Those interested in my article on Polanyi might be interested in the chapter of Peter Drucker’s memoirs on the Polanyis. An amazing lot whom he introduces thus:
The Polanyis – father and children – were the most gifted family I have ever known or heard of. They were also the most achieving family; every one of them had success and impact. But what made them truly remarkable was that all of them, beginning with the father in Victorian days and ending with Karl and his brother Michael in the 1960s, enlisted in the same cause: to overcome the nineteenth century and to find a new society that would be free and yet not “bourgeois” or “liberal” 1; prosperous and yet not dominated by economics; communal and yet not a Marxist collectivism. Each of the six, the father and five children—and the mother as well—went his or her own quite separate way, but each in search of the same goal. They reminded me of the Knights of the Round Table setting out in search of the same Holy Grail, each in a different direction. Each one found an “answer”—and each then realized that it was not “the answer.” I know of no family that was so successful, measured by the standards of the world, and such a failure when measured by its own expectations. But I also know of no family in which every member was so full of life, of interest, of vital energy.
On a bit more digging one discovers that his account is notoriously unreliable. Nevertheless he got the little he wrote on Michael mostly right (though Michael Polanyi wasn’t Einstein’s assistant as he claims and it never occurred to me that he was an advocate of stoicism, even if such a characterisation isn’t obviously wrong), but his vision of the Polanyis as each embarked on the same project only to fail against their hopes rings true at least for Karl and Michael.
And it reminds one of how the intellectual story of the 1930s is the attempt to find some acceptable synthesis of individualism and collectivism. I’m reminded of the story I was told by a British journalist posted in Singapore for many years who waited till he got Lee Kwan Yew on his own in a press conference, or perhaps after the press conference had dissipated and asked him “why did you use the British Union of Fascists’ logo for the People’s Action Party of Singapore?”. Lee responded “I changed the colours”.

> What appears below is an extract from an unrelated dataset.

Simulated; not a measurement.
{"formula": "GdScO3", "space_group": "Imma", "property": "effective masses", "method": {"name": "r²SCAN without spin–orbit coupling or phonons, as the bare bands' conductivity masses, averaged over each edge's carriers at 300 K", "program": "The DFT code and BoltzTraP2 26.3.1"}, "notes": ["A carrier's mass is the harmonic mean over directions.", "The distance to the next band is the least at one k-point, among the states within 0.1 eV of the edge.", "Spin–orbit coupling on its heavy atoms can change the masses markedly.", "The moments are held in their order, which a real crystal may have lost at 300 K. Another order, even of nearly the same energy, can halve or double a heavy mass.", "Values are capped at 50 mₑ. A heavier mass is only rough, and the interpolation's noise can make it far too light.", "The remaining notes are on the crystal's structure and ground state.", "The gap in r²SCAN is typically 20 to 30% too narrow, by our tests.", "r²SCAN can choose the wrong magnetic order, or give one to a crystal that really has none."], "caution": "Some of these results are doubtful; see the notes after them.", "values": {"electron_mass_mₑ": 23, "electron_masses_by_direction_mₑ": {"along a": 16, "along b": 21, "along c": "over 50"}, "electron_density_of_states_mass_mₑ": 19, "effective_density_of_conduction_states_at_300_K_per_cm3": 2.1e+21, "conduction_bottom_at": "Γ", "distance_to_the_next_conduction_band_of_its_spin_eV": 0.0, "hole_mass_mₑ": 1.3, "hole_masses_by_direction_mₑ": {"along a": 0.7, "along c": 1.6, "along b": 2.8}, "hole_density_of_states_mass_mₑ": 1.3, "effective_density_of_valence_states_at_300_K_per_cm3": 3.9e+19, "valence_top_at": "Γ", "distance_to_the_next_valence_band_of_its_spin_eV": 0.35}, "structure": {"cell": {"a": 5.622, "b": 8.094, "c": 5.574}, "sites": [["Gd", "4e", 0, 0.25, 0.4702], ["Sc", "4a", 0, 0, 0], ["O", "4e", 0, 0.25, 0.8724], ["O", "8g", 0.25, 0.0737, 0.25]], "relaxed_in": "r²SCAN", "starting_structure": "a calculated one from the Open Quantum Materials Database"}, "ground_state": {"method": "r²SCAN", "program": "dft", "energy_above_hull_meV_per_atom": 54, "magnetic_order": "antiferromagnetic"}, "notes_on_the_results": {"notes": ["Electrons, whose edge lies at Γ: 15.5 mₑ along a, 21.3 along b and 53 along c, with a harmonic mean of 23.0. Their density-of-states mass, with all bands and valleys, is 18.9 mₑ. At the edge's own wavevector, the next band of its spin lies 0.10 eV higher. Among the states within 0.1 eV of the edge, that vertical distance falls to zero.", "The conduction bottom may be gadolinium's empty 4f level, as it chiefly was in 13 of the 29 crystals with Gd and a gap over 4 eV whose edges we analysed. The electrons' masses then depend strongly on where that level falls, and in one repeat a second code's was nearly three times as heavy.", "The remaining notes are on the crystal's structure and ground state.", "The crystal lies 54 meV per atom above another structure of this formula, a measured one (COD 1539552) in space group Pnma."], "on_the_method": {"known_error": "We have no test on magnets or on bands as narrow as its electrons', whose masses depend strongly on the functional, and whose real carriers often hop as small polarons."}}, "run_times": {"this_property": ["r²SCAN single point with band energies, 5 runs (10 atoms, 300 k-points, spin-polarised): from 16 s (bands at 77 k-points) to 38 s (bands at 320 k-points) on 16 vCPUs (AMD EPYC), summing to 1.9 min.", "BoltzTraP2, band interpolation and Boltzmann transport (10 atoms, 22 bands, 342 irreducible k-points): 19 s on 4 vCPUs (AMD EPYC).", "Together these used 31 vCPU-minutes."]}}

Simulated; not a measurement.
{"formula": "Mo2Co", "space_group": "I4/mcm", "property": "electric field gradients and quadrupole couplings", "method": {"name": "r²SCAN", "program": "dft", "known_error": "In our tests on 74 crystals, none a known magnet or with a U, 83 quadrupole couplings lay typically 10% from the measured ones, but small ones can be far off, and in four salts with nearly degenerate d orbitals Fe's Mössbauer splittings were mostly 1.6 to 3 times too large."}, "notes": ["The gradients are for atoms at rest. Vzz is the tensor's principal value of largest size. A coupling is the size of eQVzz/h, for the isotope's tabulated quadrupole moment Q (Stone, IAEA, INDC(NDS)-0833, 2021).", "The gradients are those of the magnetic state, whose order, uneven filling of the orbitals or slight distortion can give a site a gradient or an asymmetry that the structure's symmetry forbids. Where it makes a site's atoms differ, the largest is given. An NQR line leaves out the hyperfine field of that order, which would split it.", "The remaining notes are on the crystal's structure and ground state.", "r²SCAN puts the magnetic metals Cr, Fe and Co too low in energy beside many of their compounds, so one that has been made can seem unstable, most of all where that element is among its competing phases."], "caution": "Some of these results are doubtful; see the notes after them.", "structure": {"cell": {"a": 5.901, "c": 4.789}, "sites": [["Mo", "8h", 0.1567, 0.6567, 0], ["Co", "4a", 0, 0, 0.25]], "relaxed_in": "r²SCAN", "starting_structure": "a calculated one from the Alexandria database"}, "values": {"sites": {"Mo": {"Vzz_1e21_V_per_m2": -2.66, "asymmetry": 0.84, "isotope": "95Mo", "quadrupole_coupling_size_MHz": 1.41, "highest_NQR_line_MHz": 0.384}, "Co": {"Vzz_1e21_V_per_m2": 1.02, "asymmetry": 0.0, "Vzz_axis": "along c (towards a neighbouring Co)", "isotope": "59Co", "quadrupole_coupling_size_MHz": 10.3, "highest_NQR_line_MHz": 2.21}}}, "ground_state": {"method": "r²SCAN", "program": "dft", "energy_above_hull_meV_per_atom": 126, "magnetic_order": "antiferromagnetic"}, "notes_on_the_results": {"notes": ["By Löwdin's projections, Co's d orbitals hold 7.76 electrons, and dxy + dx²−y² − (dxz + dyz)/2 − dz² is +0.10, with z along the axis of Vzz. These counts move charge from anions to cations, so they compare only between sites with like neighbours, and to about 0.03 electron. A positive imbalance makes Vzz more positive, but uneven p orbitals, which aren't counted, often outweigh it.", "At Mo, a coarser mesh of k-points may change the gradient by up to a quarter, or by 0.04 × 10²¹ V/m² where it is small.", "Where the asymmetry is near 1, Vzz's sign and axis say little.", "The remaining notes are on the crystal's structure and ground state.", "DFT often gives a metal weak moments that the real one lacks, so this one's may not be real."]}, "run_times": {"this_property": ["r²SCAN single point with electric field gradients, 2 runs (12 atoms, spin-polarised): 37 s (504 k-points) and 61 s (1,134 k-points) on 16 vCPUs (AMD EPYC).", "r²SCAN single point (12 atoms, 648 k-points, spin-polarised): 43 s on 16 vCPUs (AMD EPYC).", "Together these used 38 vCPU-minutes."]}}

In any event, the story Drucker tells is certainly a remarkable, and if some important elements have been made up – well he was a management consultant. The chapter can be downloaded from this link.

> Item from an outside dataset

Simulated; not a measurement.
{"formula": "CrRhAl5", "space_group": "P4/mmm", "property": "orbital make-up of the electronic states", "method": {"name": "r²SCAN, with Löwdin's projections of the states", "program": "our DFT code", "known_error": "In our tests on 61 crystals, our DFT code and VASP agreed within 0.05 eV on a centre and 1 point on a share nine times in ten, but another choice of orbitals often changes a share by 10 to 60% of itself, and typically moves a centre by 0.1 eV, or by 0.3 for an early metal's d and 0.7 for a metal's p."}, "notes": ["Our DFT code projects the states on free atoms' orbitals, made orthogonal by Löwdin's method, and our own script averages over energy, so counts and shares are approximate.", "A shell's centre is the mean energy of the middle 80% of its filled states, over all its element's atoms, and its marks are the means around their 10% and 90% points. Its count includes its share of the bonds, so a formally empty shell has one too.", "Energies are from the Fermi level, and states are counted down to −12 eV, or −17 for Cr 3d and Al 3p. A shell may have gaps between its marks, so its centre is a mean and needn't be a level. Weight in a distant band can pull a mark far out, and the centre too.", "Densities of states are of both spins, and are converged to about 5%, except beside narrow peaks and in dips. Those at the Fermi level are averaged over about 0.1 eV, so beside a steep edge they take in its tail.", "The rest of the states lies in shells that aren't named, such as most elements' outer s, or in no orbital, as between the atoms. Most metals' empty p shells aren't projected on, so their neighbours' counts and shares take in part of that weight.", "The remaining notes are on the crystal's structure and ground state.", "r²SCAN puts the magnetic metals Cr, Fe and Co too low in energy beside many of their compounds, so one that has been made can seem unstable, most of all where that element is among its competing phases.", "r²SCAN can give a metal moments that are too large, or that the real one lacks, and can choose the wrong order."], "values": {"filled_shells": {"Cr 3d": {"electrons_per_atom": 5.2, "centre_eV": -2.11, "lower_mark_eV": -4.4, "upper_mark_eV": -0.6}, "Rh 4d": {"electrons_per_atom": 8.6, "centre_eV": -3.56, "lower_mark_eV": -5.3, "upper_mark_eV": -1.6}, "Al 3p": {"electrons_per_atom": 2.1, "centre_eV": -3.98, "lower_mark_eV": -7.9, "upper_mark_eV": -0.9}}, "states_at_the_fermi_level_per_eV_per_atom": 0.34, "mean_states_per_eV_per_atom_in_ranges_from_the_fermi_level": {"−1.5 to 0 eV": 0.43, "−0.3 to 0 eV": 0.36, "0 to 0.3 eV": 0.3, "0 to 1.5 eV": 0.33}, "shares_at_the_fermi_level_percent": {"Al 3p": 42, "Cr 3d": 30, "Rh 4d": 15, "the rest": 13}, "states_at_the_fermi_level_per_eV_per_atom_of_its_element": {"Cr 3d": 0.72, "Rh 4d": 0.35, "Al 3p": 0.2}}, "structure": {"cell": {"a": 4.148, "c": 6.389}, "sites": [["Cr", "1a", 0, 0, 0], ["Rh", "1b", 0, 0, 0.5], ["Al", "1c", 0.5, 0.5, 0], ["Al", "4i", 0, 0.5, 0.2841]], "relaxed_in": "r²SCAN", "starting_structure": "a calculated one from the Alexandria database"}, "ground_state": {"method": "r²SCAN", "program": "our DFT code", "energy_above_hull_meV_per_atom": 66, "magnetic_order": "ferromagnetic"}, "notes_on_the_results": {"notes": ["Within 1.5 eV of the Fermi level the density of states, per eV and atom and averaged over about 0.1 eV, is highest (0.63) at the lower end of that range. Within 1.5 eV of the Fermi level it is lowest (0.28) at +0.30 eV."]}, "run_times": {"this_property": ["Our DFT code, r²SCAN single point with density of states (7 atoms, 486 k-points, 2,816-point k-mesh for the density of states, spin-polarised): 10 s on 16 vCPUs (AMD EPYC)."]}}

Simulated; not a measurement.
{"formula": "Y8PtIn3", "space_group": "P6_3mc", "property": "Bader charges", "method": {"name": "r²SCAN, with Bader's analysis of the density", "program": "our DFT code", "known_error": "In our tests on over 100 crystals, our DFT code's and VASP's mean charges of an element differed by 0.01 e in the median, and by about 0.3 e at most, in perchlorates, where our DFT code's match a calculation with all the electrons."}, "notes": ["Sites are numbered by element in the order of the structure's list, and are given only where an element's atoms differ by 0.05 e or more.", "A Bader charge is not an oxidation state: in a salt it's usually smaller, and in an alloy it also counts how the atoms share the space.", "Our own script averages the atoms' charges, and gives any maximum of the density on a bond between two like atoms of a non-metal or metalloid to those atoms.", "Electrons between the atoms, as in an electride, count as an atom's unless the density has a maximum there.", "The values leave out spin–orbit coupling."], "caution": "The crystal's structure or ground state is in some doubt; see the notes after the results.", "values": {"mean_charges_e": {"Y": 1.36, "Pt": -3.46, "In": -2.48}, "charges_of_unlike_sites_e": {"Y1": 1.31, "Y2": 1.41, "Y3": 1.37, "Y4": 1.35}, "mean_basin_volumes_Å3": {"Y": 19.7, "Pt": 42.8, "In": 45.1}}, "structure": {"cell": {"a": 10.49, "c": 7.052}, "sites": [["Y", "2a", 0, 0, 0], ["Y", "2b", "1/3", "2/3", 0.1052], ["Y", "6c", 0.1741, 0.8259, 0.7722], ["Y", "6c", 0.4677, 0.5323, 0.4816], ["Pt", "2b", "1/3", "2/3", 0.7107], ["In", "6c", 0.1641, 0.8359, 0.2367]], "relaxed_in": "r²SCAN", "starting_structure": "a guess, made by putting other elements into another crystal's structure, and relaxing or resizing it with learned potentials"}, "ground_state": {"method": "r²SCAN", "program": "our DFT code", "energy_above_hull_meV_per_atom": 0, "magnetic_order": "antiferromagnetic", "kind_of_order_is_decided_in_this_method": false}, "notes_on_the_results": {"notes": ["The remaining notes are on the crystal's structure and ground state.", "The magnetic order is undecided, since the lowest states are too close to rank with confidence. DFT often gives a metal weak moments that the real one lacks, so this one's may not be real."]}, "run_times": {"this_property": ["Our DFT code, r²SCAN single point with Bader charges (48 atoms, 126 k-points, spin-polarised): 31 min on 16 vCPUs (AMD EPYC)."]}}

- for which we can substitute laissez-faire[↩]
A fascinating family. Brilliant and barking at the same time!
Nice summary
Though I looked up Otto Pol and for all the claims Drucker made of him, I couldn’t find anything. You’d think the guy who sold fascism to Mussolini would get a few decent Googlable write-ups. Drucker’s story is all in aid of his own solution to the dilemmas of individualism and collectivism, which was corporations as social as well as economic units. That didn’t go so well with hindsight, though it was a reasonable thought in the late 1930s. Keynes toyed with it a little in his 1926 essay “The End of Laissez-faire”.

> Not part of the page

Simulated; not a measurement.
{"formula": "Li2YZrF8", "space_group": "I-4", "property": "band gap", "method": {"name": "HSE06, without phonons or spin–orbit coupling", "program": "dft", "known_error": "We have no test on such magnets, and in our tests on 44 magnetic insulators of 3d metals HSE06 missed the measured gap by 0.7 eV on average."}, "notes": ["The remaining notes are on the crystal's structure and ground state.", "r²SCAN can choose the wrong magnetic order, or give one to a crystal that really has none."], "caution": "The crystal's structure or ground state is in some doubt; see the notes after the results.", "values": {"band_gap_eV": 2.73, "gap_type": "direct", "valence_top_at": "Γ", "conduction_bottom_at": "Γ", "least_direct_gap_eV": 2.73, "sizes_of_the_largest_moments_within_atomic_spheres_μB": {"Zr": 0.5}}, "structure": {"cell": {"a": 5.131, "c": 10.564}, "sites": [["Li", "2a", 0, 0, 0], ["Li", "2c", 0, 0.5, 0.25], ["Y", "2b", 0, 0, 0.5], ["Zr", "2d", 0, 0.5, 0.75], ["F", "8g", 0.1552, 0.2863, 0.9156], ["F", "8g", 0.1676, 0.7763, 0.3337]], "relaxed_in": "r²SCAN", "starting_structure": "a calculated one from the Alexandria database"}, "ground_state": {"method": "r²SCAN", "program": "dft", "energy_above_hull_meV_per_atom": 44, "band_gap_eV": 1.4, "magnetic_order": "ferromagnetic", "kind_of_order_is_decided_in_this_method": false}, "notes_on_the_results": {"notes": ["Both edges belong to the majority spin.", "The remaining notes are on the crystal's structure and ground state.", "The magnetic order is undecided, since the lowest states are too close to rank with confidence."]}, "run_times": {"this_property": ["HSE06 single point (12 atoms, 4×4×4 k-mesh, spin-polarised): 18 s on 16 vCPUs (Intel Xeon)."]}}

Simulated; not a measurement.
{"formula": "PrAsO4", "space_group": "I4_1/a", "property": "effective masses", "method": {"name": "r²SCAN without spin–orbit coupling or phonons, as the bare bands' conductivity masses, averaged over each edge's carriers at 300 K", "program": "Our DFT code and BoltzTraP2 26.3.1"}, "notes": ["A carrier's mass is the harmonic mean over directions.", "The distance to the next band is the least at one k-point, among the states within 0.1 eV of the edge.", "Real 4f levels, which are left out, can lie within the gap, and then take the place of a band edge.", "The remaining notes are on the crystal's structure and ground state.", "Pr is calculated as trivalent, with its 4f electrons held in the core, so their moment and levels are left out. Its PAW file is pslibrary's, regenerated with an added f projector that was set by agreement with VASP.", "Pr's filled 4f level can really lie above the anions' bands, and narrow the gap greatly.", "The gap in r²SCAN is usually too narrow, unless a real 4f level lies inside it."], "caution": "Some of these results are doubtful; see the notes after them.", "values": {"electron_mass_mₑ": 0.91, "electron_masses_by_direction_mₑ": {"in the ab plane": 0.75, "along c": 1.6}, "electron_density_of_states_mass_mₑ": 1.4, "effective_density_of_conduction_states_at_300_K_per_cm3": 4e+19, "conduction_bottom_at": "Γ", "distance_to_the_next_conduction_band_eV": 0.89, "hole_mass_mₑ": 5.6, "hole_masses_by_direction_mₑ": {"in the ab plane": 5.2, "along c": 6.6}, "hole_density_of_states_mass_mₑ": 11, "effective_density_of_valence_states_at_300_K_per_cm3": 8.6e+20, "valence_top_at": "Γ", "distance_to_the_next_valence_band_eV": 0.0}, "structure": {"origin_choice": 2, "cell": {"a": 5.15, "c": 11.743}, "sites": [["Pr", "4a", 0, 0.25, 0.125], ["As", "4b", 0, 0.25, 0.625], ["O", "16f", 0.1324, 0.0049, 0.702]], "relaxed_in": "r²SCAN", "starting_structure": "a calculated one from the Materials Project"}, "ground_state": {"method": "r²SCAN", "program": "our DFT code", "energy_above_hull_meV_per_atom": 0, "magnetic_order_without_4f_moments": "none"}, "notes_on_the_results": {"notes": ["Two bands meet at the valence top."], "on_the_method": {"known_error": "We have no test on bands as narrow as its holes', whose masses depend strongly on the functional, and whose real carriers often hop as small polarons."}}, "run_times": {"this_property": ["Our DFT code, r²SCAN single point with band energies, 2 runs (12 atoms, 75 k-points): 7 s (bands at 1 k-point) and 10 s (bands at 67 k-points) on 4 vCPUs (AMD EPYC).", "Our DFT code, r²SCAN single point with band energies, 4 runs (12 atoms, 75 k-points): from 10 s to 23 s (both of those: bands at 320 k-points) on 16 vCPUs (AMD EPYC), summing to 57 s.", "BoltzTraP2, band interpolation and Boltzmann transport (12 atoms, 6 bands, 587 irreducible k-points): 10 s on 4 vCPUs (AMD EPYC).", "Together these used 17 vCPU-minutes."]}}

Thanks for the Drucker link. Karl Polanyi and Drucker himself emerge as quite different characters than I had imagined from their books. I wonder if Karl maintained a Hungarian accent. His written English is magnificent. That was a winning point in his contest with Hayek. The Great Transformation is such a good read. I came to Karl Polanyi via a reference in a review of a book critical of Thatcher. I hope young students are being introduced to this brilliant family. Drucker’s comment on Karl’s state of mind during the 1930s is interesting. There is a recent paperback collection of his essays from this period. Brother Michael will be my Christmas reading. I only know of him as a mention in the Mont Pelerein Society.